> **ABOUT THIS TASK**
Decide whether each of these statements agrees with the text below on Directors & Officers policies, replying yes or no to each and quoting exactly the words that settle it: 1. From an underwriter's point of view, one motivation is to write as few policies as possible. 2. A D&O claims analyst would name claims seeking bodily injury or property damages as the most rejected. 3. Something covered under one policy is generally covered under another policy as well.
*** Opening SUPPLIED TEXT ***
When You Are Not Covered by Your Directors and Officers Policy

When are you not covered by your Directors & Officers (D&O) policy?  The question may seem simple, but it is really a multi-part question.

       Where does a community association’s D&O policy fall within the entire insurance puzzle?

       Are all D&O policies created equal?

       How does the community association maximize its coverage?

Association members ask these questions because they want to know if the policy covers them for what they do in their volunteer work for the community association.  From an underwriter’s point of view, there are two motivations when producing an insurance product:  write as many policies as possible and minimize the number of losses.  In the context of community associations, the key is to attract the best and most talented people to serve as the volunteer board members.  To motivate these individuals to volunteer, it is imperative to provide them with insurance coverage to protect them from the decision-making process.  This is what the focus of what the D&O policy should cover.

What Doesn’t Your D&O Policy Cover?

The basic concept of insurance is to spread the risk of the consequences of life that are not contrary to public policy, and that the insured can afford to pay the price of transferring the risk.  For a community association, there are a number of puzzle pieces.  If something is covered under one policy, it generally is not covered or is “excluded” under another policy.

If you were to ask a D&O claims analyst what is the most rejected claim, the answer would be claims seeking bodily injury or property damages.  The reason is twofold:  First, bodily injury and property damage claims normally are covered under a general liability policy, subject to other terms and conditions of those policies.  The most common misunderstanding of insured parties (“insureds”) is that if the damage is the result of a board decision to misconduct, it should be covered. However, if the damage is only bodily injury or property damage, they must look to the general liability policy.
*** Closing SUPPLIED TEXT ***
*** Opening DATA ***
Relaxed point defects in LaSiTe3 (P21/c)

Each is one defect in a periodic cell, named by the atoms that it adds and removes. Nearby atoms may have rearranged, and its site needn't be the most stable one. Unless it was free, the lattice is the bulk crystal's, which may come from another functional.

One interstitial Te atom (La12Si12Te37, charge -4), relaxed in r2SCAN+rVV10:
61
Lattice="-7.3719 8.4624 0.0007 -7.6982 0 -10.2878 -7.0456 -8.4624 10.2893" pbc="T T T"
Te -10.083 2.581 -9.636
La -10.867 5.327 -7.808
Te -13.722 3.607 -7.557
Te -13.52 6.961 -7.643
La -7.706 1.063 -7.521
Te -8.759 -1.549 -5.676
Si -11.792 0.793 -5.704
Te -10.126 2.668 -5.712
Si -10.87 7.896 -4.866
Te -12.387 -2.748 -4.481
Si -10.781 -0.819 -4.4
Te -13.789 1.588 -4.424
Te -6.481 1.626 -4.362
Te -12.287 5.817 -4.44
Te -15.715 4.542 -2.93
Te -8.465 4.484 -2.766
La -7.102 -0.893 -2.604
Te -2.826 0.278 -2.557
La -11.429 3.258 -2.551
La -11.343 -5.261 -2.546
La -14.455 -1.11 -2.516
Te -17.393 0.229 -2.24
Te -10.198 0.261 -2.228
Te -11.991 -2.605 -0.71
Si -15.175 3.595 -0.71
Te -13.457 -7.106 -0.608
Si -15.108 -5.21 -0.647
Te -13.66 1.598 -0.616
Te -6.275 1.626 -0.567
Te -12.127 5.956 -0.636
Si -7.816 3.628 -0.496
Te -9.851 -5.436 0.539
Si -13.888 -3.654 0.536
Te -8.712 6.999 0.513
Si -6.732 -3.339 0.622
Te -15.477 -1.768 0.625
Te -8.418 -1.495 0.629
Te -9.902 2.745 0.634
Si -6.766 5.27 0.845
Te -17.833 -0.037 1.669
Te -11.902 -0.13 2.316
Te -4.667 -0.216 2.379
La -15.035 1.039 2.517
La -7.671 1.039 2.581
La -10.664 5.361 2.551
La -10.549 -3.071 2.653
Te -13.437 -4.457 2.84
Te -6.272 -4.418 2.812
Si -11.678 -7.588 3.827
Te -9.884 -5.739 4.449
Si -11.392 0.871 4.534
Te -9.756 2.773 4.533
Te -8.279 -1.575 4.619
Te -15.699 -1.53 4.577
Te -11.99 -2.572 5.747
Si -10.307 -0.717 5.827
Te -13.405 1.659 5.787
Te -8.083 -4.109 7.488
La -11.21 -5.306 7.593
La -14.283 -1.055 7.695
Te -11.908 -2.71 9.493

One interstitial Te atom (La12Si12Te37, charge +1, atomic moments summing to 0.6 μB), relaxed in r2SCAN+rVV10:
61
Lattice="-7.3719 8.4624 0.0007 -7.6982 0 -10.2878 -7.0456 -8.4624 10.2893" pbc="T T T"
Te -10.211 2.671 -9.743
La -8.153 1.054 -7.756
La -10.945 5.198 -7.703
Te -12.756 7.892 -7.527
Te -13.958 4.029 -7.395
Si -11.741 0.856 -5.757
Te -8.665 -1.545 -5.739
Te -10.09 2.741 -5.725
Te -12.358 -2.585 -4.609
*** Closing DATA ***
> **RESULT OF THIS TASK**
1. No: "write as many policies as possible"
2. Yes: "If you were to ask a D&O claims analyst what is the most rejected claim, the answer would be claims seeking bodily injury or property damages."
3. No: "If something is covered under one policy, it generally is not covered or is “excluded” under another policy."